Pest fish putting native whitebait at risk


Pest fish that attack native fish could lead to native whitebait being wiped out in some lowland Manawatu waterways.

The pest fish have been found in high numbers in Manawatu.

Surveys were carried out more than a decade after extensive investigations by the Department of Conservation revealed high numbers of gambusia and koi carp.

Some eradication work was done and public awareness increased of how to curb the infestation.

Ecologists Natasha Petrove and Ursula Brandes were employed by DOC to see the effects of that eradication 10 years down the track.

The gambusia fish, also known as mosquito fish, is found in several Manawatu waterways.

The fish was introduced to New Zealand to control mosquito populations. However, it was discovered native fish were much better at it and gambusia were attacking native fish by nipping at their fins and eyes. They also competed with native fish for habitat and food.
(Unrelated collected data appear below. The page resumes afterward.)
First-principles data

RbCaSb [P4/nmm], (100) surface plane, 13.3 Å film / PBEsol / ionization energy 3.5 eV
K4BaU3O12 [Im-3m], vanadium atom occupying a U lattice site, 1 in 6 / PBEsol / net spin magnetisation per cell 1 Bohr magnetons / largest local magnetic moment (spin contribution) 0.150 Bohr magnetons
TaRh2 [Cmcm] / MGGAC / DOS within ~0.2 eV of EF 0.632 states/eV per atom
Cd3HgZnS5 [R3m], (11-20) surface plane, 8.1 Å film / r2SCAN+D3(BJ)-ATM / ionization energy 6.1 eV
Mg2Cd3S5 [Imm2], (100) surface, 8.1 Å film / LDA / calculated min. direct gap 2.120 eV
YTlSeTe [P-6m2], (11-20) surface, 10.5 Å film / HSE06 / calculated min. direct gap 2.032 eV
MgInAl [P4/nmm], (100) surface plane, 10.8 Å film / r2SCAN+rVV10 / work function φ 4.0 eV
MoO2Cl2 [Cc], sheet, 1 layer / HISS (remark: doubtful) / harmonic mean of the directional hole effective masses 1.879 m_e
W5Ag [Cmmm], (100) surface, 9.1 Å film / mBEEF / DOS within ~0.2 eV of EF 0.990 states/eV per atom
GaAl2PSb2 [Imm2] / r2SCAN+D3(BJ)-ATM+SOC / electron effective mass m* 0.20 m_e
NiSi2P3 [Imm2], (100) surface plane, 5.2 Å film / MACE-MPA-0 (machine-learned potential) / γ_surf 0.8 J m-2
HfSe3 [P2_1/m], In atom occupying a Se lattice site (In(Se)) (site 2 of 3), 1 in 24 / rVV10 (remark: doubtful) / substitution energy E_sub 0.1 eV
In2TeS [Pmn2_1] / HSE06 (remark: doubtful: the k-points may have missed a band edge, or a crossing of bands) / electron effective mass m* 0.26 m_e
MnIr2Ni6 [P-1], (100) surface plane, 8.6 Å film / PBEsol (remark: not the ground state) / work function φ 5.0 eV
LaNb2Al4 [I4/mmm], (100) surface plane, 14.0 Å film / LDA / calculated band gap Eg 0.0 eV
Zn2InAl3O8 [P1], Ti atom occupying an Al lattice site (Ti(Al)) (site 3 of 3), 1 in 6 / PBEsol (remark: doubtful) / net spin magnetisation per cell 0.489 Bohr magnetons / largest local magnetic moment (spin contribution) 0.383 Bohr magnetons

Gambusia bred quickly and could quickly outnumber native fish.

“Unfortunately, we’ve now got these very aggressive, invasive little fish in lots of waterways,” Miss Petrove said.

“This could lead to our native whitebait species being excluded from lowland waterways.”
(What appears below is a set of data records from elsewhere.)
DFT results

Formula & Space group & Case & lab value & Theory & Remark & Result \\
\hline
Mn$_{2}$Ag$_{2}$AlS$_{6}$ (manganese silver aluminum sulfide) & C2/m & (010) face, film 10.1 angstroms in thickness & - & HSEsol & doubtful & calculated E$_{gap}$ 0.54 eV \\
SrMg2Pd & Cmcm & Ba substituting for Sr, 1 in 8 & - & PBEsol & - & electronic density of states near the Fermi level (within about 0.4 eV) 0.551 states/eV per atom \\
Ta-Rh-Ni compound TaRhNi$_{2}$ & Amm2 & - & - & PBEsol & - & electronic density of states near the Fermi level (within about 0.4 eV) 0.485 states/eV per atom \\
Ba$_{2}$PdO$_{3}$ (barium palladium oxide) & Immm & (001) face, film 6.6 angstroms in thickness & - & r2SCAN & - & EA 2.04 eV \\
Ge9Si7 & P3m1 & Sb substituting for Ge (site 6 of 9), 1 in 27 & - & optPBE-vdW & - & calculated energy gap between occupied and unoccupied states 0.000 eV \\
Sc4BiAsSe2 & P2/m & - & - & r2SCAN & - & electronic density of states near the Fermi level (within about 0.4 eV) 0.446 states/eV per atom \\
Hf-Zr-W-Ag compound HfZr$_{3}$W$_{4}$Ag$_{4}$ & I4mm & - & - & PBEsol & doubtful: the reference from which the result counts may be unsound & ΔE$_{mix}$ vs. P4/nmm HfWAg and P4/nmm ZrWAg -1.878 meV per atom \\
At2Br5Cl & Cm & - & - & SCAN+rVV10 & - & CBM effective mass 0.59 m_e \\
Ag$_{2}$CuAlSe$_{4}$ (silver copper aluminum selenide) & I-4 & neutral V$_\text{Ag}$ (site 1 of 2), 32-site supercell & - & PBEsol+DMFT & - & largest paramagnetic-state d-shell local moment at long times 0.030 μ_B; instantaneous d-shell moment (maximum over sites) 0.451 μ_B \\
rock-salt BaO & Fm-3m & - & bulk modulus 66.2 GPa (6-coordinated) & r2SCAN & - & K$_{0}$ 76 GPa \\
α-HGaO$_{2}$ & Pnma & (010) face, film 5.9 angstroms in thickness & HGaO2 (α, Pnma): optical gap 5.27 eV (direct allowed transition, sol-gel dip-coated film on quartz, UV-VIS absorption) & HSE06 & - & calculated E$_{gap}$ 4.75 eV \\
mu-phase Ta$_{6}$Ni$_{7}$ & - & (10-11) face, film 4.1 angstroms in thickness & - & EAM (force field) & - & specific surface energy 2.35 J/m2 \\
Fe-Co-Pt compound Fe$_{2}$Co$_{3}$Pt$_{4}$ & C2/m & (001) face, film 22.5 angstroms in thickness & - & PBEsol & - & electronic density of states near the Fermi level (within about 0.2 eV) 0.976 states/eV per atom; spin polarisation near the Fermi level -55.65 %; highest spin moment of any atom 2.924 μ_B \\
Sr$_{2}$Pt$_{3}$Al$_{4}$Ge (strontium platinum aluminum germanide) & P-4m2 & - & - & LDA (VWN) & - & electronic density of states near the Fermi level (within about 0.4 eV) 0.497 states/eV per atom \\
K$_{2}$Cu$_{2}$Si$_{3}$C & I4mm & - & - & r2SCAN & - & average volume per atom 34.4 Å3/atom \\
Ba-Zn-Sn compound BaZnSn$_{2}$ & C2/c & Cu$_\text{Zn}$, 1 out of 8 & - & r²SCAN+D3(BJ) & - & ΔE$_{sub}$ 0.10 eV \\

The gambusia appeared to be taking hold. Ecologists have recorded sightings in several sites in Manawatu, including Makowhai Stream near Sanson and Burke’s Drain just south of Palmerston North.
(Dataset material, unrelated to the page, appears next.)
According to r²SCAN+D3(BJ)-ATM+SOC, antifluorite magnesium germanide has a calculated maximum bandgap in the neighbourhood of the Fermi energy of 0.365 eV and a calculated E_LUMO − E_HOMO of 0.365 eV. When Mg2Ge (Fm-3m) is measured, the band gap is 0.57 eV (0 K, indirect). According to DFT-LDA, the (0 0 1) face of chromium antimony trisulfide (Pnma) (12.5 Å film) has a max. atomic spin moment ms of 3.273 μB. At the HSE06 hybrid DFT level, the (0 1 0) face of Cs₂PdS₂ (Immm) (14.7 Å film) shows a calculated min. direct gap of 1.967 eV. At the HSE06 hybrid DFT level, Sb at the Mg position (Sb(Mg)) in double perovskite Ba₂MgMoO₆ (1 in 4) (remark: doubtful: it includes the strain energy of another functional's geometry) shows a substitution energy of 5.22 eV. At the MACE-MPA-0 (machine-learned potential) level, a neutral native Zr interstitial (Zrᵢ) in HfZr₂Pd₄As₄ (P1) (33-atom cell, from the pure elements) shows a formation enthalpy of -2.24 eV. At the r²SCAN+rVV10 level, Se substituting for Te (next to 4 Zn) in HgZn2S2Te (P3m1) (1 in 8) shows a substitution energy of -0.79 eV. According to DFT (PBEsol), SrTeF₆ (C2/m) (remark: doubtful) has a directionally averaged hole effective mass (harmonic mean) of 1.196 m_0. According to DFT-LDA, trivanadium silicide (Fm3̄m) has a mean density of states in a window of roughly ±0.4 eV centred on EF of 1.080 states/eV per atom.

“This is a shame, as they are very difficult to control once they are established in flowing water,” Miss Petrove said.

Koi carp were less of a problem but were destructive in high numbers. They were released into waterways as ornamental fish, but deteriorated water quality and competed with native fish for their habitat.

Koi carp were only found in one of the sites surveyed by the ecologists, but were believed to be more widespread than the surveying revealed, with many people reporting sightings in other areas.

DOC said people spread these fish both accidentally and on purpose. Pest fish such as gambusia and koi carp could be inadvertently released into new waterways through transferring plants such as oxygen weed and water lilies.

Fish eggs and fry could be transported on leaves.